External methods include the following:
- Cross-project insurance through direct arrangements in which projects would
guarantee each other.
- Regional carbon pools-a similar approach in which "carbon banks" are established
with contributions from a diversified pool of projects to insure contributing
projects.
- Financial insurance. Some insurance companies are already offering services
related to risk mitigation for carbon offset projects. It is important to
note that a series of project risks are common to non-GHG specific activities
and traditionally have been covered by standard insurance schemes (e.g., crop
or timber insurance).
- Portfolio diversification in terms of placing different projects in different
locations [e.g., the FACE Foundation's portfolio (Verweij and Emmer, 1998)].
There are still issues related to liability, such as allocation of responsibilities
for ensuring compliance and deliverables.

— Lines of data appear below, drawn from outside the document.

KNbO3 crystallized in a perovskite lattice, epitaxial (001) film at 0% misfit strain, R3m symmetry, apc ≤ bpc, single-domain state at 0 K, strain held fixed by DFT-PBEsol (remark: the same calculation in r2SCAN+rVV10 missed its lab check; the cell is polar, so this may be a frozen ferroelectric's response; r2SCAN+rVV10 missed a lab check of how strain shifts anatase's soft mode) => out-of-plane ΔP at 1 MV/cm (softer polarity) 5.03 μC/cm2, energy-storage density W at 1 MV/cm normal to the film in the softer sense 2.76 J/cm³
rutile cell of 8 TiO2 formula units with 1 Ti replaced with Al and 1 H inserted interstitially, lowest-energy configuration found, (110) film epitaxially strained to SnO2, space group P1, ideal rutile axes with a ≤ b, single domain at 0 K and constant strain by r2SCAN+rVV10 with PBEsol's Born charges and ε∞ (remark: this method missed its lab check; the cell is polar, so this may be a frozen ferroelectric's response; r2SCAN+rVV10 missed a lab check of how strain shifts anatase's soft mode; undoped rutile TiO2 comes out much too soft) => out-of-plane ΔP at 1 MV/cm (softer polarity) 4.64 μC/cm2, energy-storage density W at 1 MV/cm normal to the film in the softer sense 2.29 J/cm³
Ruddlesden-Popper-type Sr5Ti4O13, (001) film at +0.5% biaxial strain, space group Cc, the ideal Ruddlesden-Popper cell's axes a ≤ b, single domain at 0 K and fixed strain by DFT-PBEsol (remark: the same calculation in r2SCAN+rVV10 missed its lab check; functionals disagree on whether it's polar; the cell is polar, so this may be a frozen ferroelectric's response; r2SCAN+rVV10 missed a lab check of how strain shifts anatase's soft mode) => out-of-plane ΔP at 1 MV/cm (softer polarity) 4.08 μC/cm2, energy-storage density W at 1 MV/cm normal to the film in the softer sense 2.04 J/cm³
rutile TiO2 with 1 Al for Ti and 1 F for O in 8 formula units, lowest arrangement found, (101) film clamped to the lattice of RuO2, space group P1, the ideal rutile cell's axes, single domain at 0 K and fixed strain by DFT (LDA) (remark: the same calculation in r2SCAN+rVV10 missed its lab check; for one orientation of the dopants; r2SCAN+rVV10 missed a lab check of how strain shifts anatase's soft mode; undoped rutile TiO2 comes out much too soft) => out-of-plane ΔP at 1 MV/cm (softer polarity) 8.23 μC/cm2, energy-storage density W at 1 MV/cm normal to the film in the softer sense 4.10 J/cm³
Ca-doped SrTiO3 perovskite (4 Ca replacing Sr per 8 f.u.), one quasi-random cell, (110) film at -2% biaxial strain, space group Pm, pseudocubic axes a ≤ b, single domain at 0 K and fixed strain by DFT-PBEsol (remark: the same calculation in r2SCAN+rVV10 missed its lab check; the perovskite cell's tilts and polarity may come from its cation order; for one orientation of the dopants; the cell is polar, so this may be a frozen ferroelectric's response; r2SCAN+rVV10 missed a lab check of how strain shifts anatase's soft mode; omits the quantum motion that keeps real SrTiO3 non-polar) => out-of-plane ΔP at 1 MV/cm (softer polarity) 12.61 μC/cm2, energy-storage density W at 1 MV/cm normal to the film in the softer sense 6.53 J/cm³
Ba-doped SrTiO3 perovskite (1 Ba replacing Sr per 4 f.u.), (001) film at -2% biaxial strain, space group Cmm2, pseudocubic axes a ≤ b, single domain at 0 K and fixed strain by r2SCAN+rVV10 with PBEsol's Born charges and ε∞ (remark: this method missed its lab check; for one orientation of the dopants; the cell is polar, so this may be a frozen ferroelectric's response; its symmetry isn't settled; r2SCAN+rVV10 missed a lab check of how strain shifts anatase's soft mode; omits the quantum motion that keeps real SrTiO3 non-polar) => out-of-plane ΔP at 1 MV/cm (softer polarity) 4.37 μC/cm2, energy-storage density W at 1 MV/cm normal to the film in the softer sense 2.20 J/cm³
rutile-type TiO2 with 1 Al on the Ti sublattice and 1 F on the O sublattice per 8-formula-unit cell, most stable candidate in the search, 0% biaxially strained (110) layer with Cm symmetry, rutile prototype axes with b ≥ a, monodomain at 0 K with no strain relaxation by r2SCAN+rVV10 with PBEsol's Born charges and ε∞ (remark: this method missed its lab check; the field probably drives it into or near another form; the cell is polar, so this may be a frozen ferroelectric's response; r2SCAN+rVV10 missed a lab check of how strain shifts anatase's soft mode; undoped rutile TiO2 comes out much too soft) => out-of-plane ΔP at 1 MV/cm (softer polarity) 16.52 μC/cm2, energy-storage density W at 1 MV/cm normal to the film in the softer sense 9.46 J/cm³
First-principles data

When NiZnSn<sub>2</sub>O<sub>6</sub> (R3, #146) is calculated with AM05, the maximum local spin moment is 1.554 μ_B.
When phase III KNO<sub>3</sub> is calculated with GGA-PBEsol, the calculated minimum direct band gap is 3.030 eV.
We ran r²SCAN on Ga<sub>2</sub>Al<sub>3</sub>O<sub>8</sub> (C2/m, #12) (-2% isotropic strain within the (010) plane) and found that its average volume per atom is 9.5 Å³/atom.
When Fe<sub>4</sub>ZnGa<sub>3</sub>Al<sub>4</sub> (Imm2, #44) is calculated with GGA-PBEsol, the mass per unit volume is 6.720 g/cc, the average nearest-neighbor distance ⟨d<sub>NN</sub>⟩ is 2.451 Å, the lattice parameter along the a axis is 4.218 Å, the lattice constant b is 8.421 Å, the c-axis lattice parameter is 8.431 Å and the average distance between Ga and its 14 nearest neighbours is 2.715 Å.
When K<sub>4</sub>Na<sub>2</sub>AsBi (P-6m2, #187) is calculated with r²SCAN, the formation enthalpy is -0.51 eV atom⁻¹.
When LaNiCu2 (R3m) is calculated with BLYP, the formation enthalpy is -0.32 eV atom⁻¹.
We ran HSE06+BSE on SnSiO<sub>4</sub> (Cmmm, #65) and found that its n at 589 nm including e–h interaction is 1.950.
When Ta2WMo (P4mm) is calculated with PET-MAD-S 1.6 (machine-learned potential) (remark: without LO-TO splitting), the highest Γ-point phonon frequency is 215 cm⁻¹.
We ran HSE06 on AgCu<sub>2</sub>PS<sub>4</sub> (I-42m, #121) and found that its calculated minimum direct band gap is 2.631 eV.
We ran LDA on ScTa<sub>3</sub>Zr<sub>2</sub> (P-62m, #189) (remark: doubtful: it includes the strain energy of another functional's geometry) and found that its formation enthalpy is 0.26 eV atom⁻¹.
When HfTi<sub>3</sub>Ga<sub>2</sub> (P-3m1, #164) is calculated with r²SCAN-L, the calculated bandgap energy is 0.00 eV.
We ran HSE06 on PbAgBi (P6<sub>3</sub>mc, #186) and found that its B<sub>0</sub> is 46 GPa.
We ran PBEsol+DMFT on ZnCo<sub>3</sub>Al<sub>2</sub> (P4/mmm, #123) and found that its long-time d-shell moment in the paramagnet (maximum over sites) is 0.133 μ_B, its largest instantaneous d-shell moment m<sub>inst</sub> is 1.332 μ_B and its m*/m<sub>band</sub> is 1.437.
We ran r²SCAN on CaZn<sub>2</sub>Si<sub>2</sub> (I4/mmm, #139) and found that its DOS near E<sub>F</sub> (about ±0.4 eV) is 0.185 states/eV per atom.
When wolframite-type ScNbO4 (P2/c) is calculated with r²SCAN, the average volume per atom is 11.6 Å³/atom.
When Hf<sub>2</sub>Mn<sub>3</sub>Fe (R-3m, #166) (uniaxial ε_[0001] = +2%, ε<sub>⊥</sub> = 0) is calculated with r²SCAN, the DOS near E<sub>F</sub> (about ±0.2 eV) is 0.723 states/eV per atom, the spin polarisation near the Fermi level is 50.75 % and the maximum local spin moment is 2.027 μ_B.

The UN Conference on Trade and Development's
Emissions Trading Forum has raised issues of responsibility such as "buyer beware"-in
which buyers are responsible to ensure that offsets are valid-or "seller beware,"
in which an exporting country would have the entire transaction invalidated
if projects do not deliver (Tietenberg et al., 1998). This approach has
different implications for countries with and without emissions limitation caps.
Additional issues raised during the meetings of the Ad Hoc Working Group on
CDM included allocation of liabilities between nations, individuals, and certifiers
(Stuart, 1998; Stewart et al., 1999).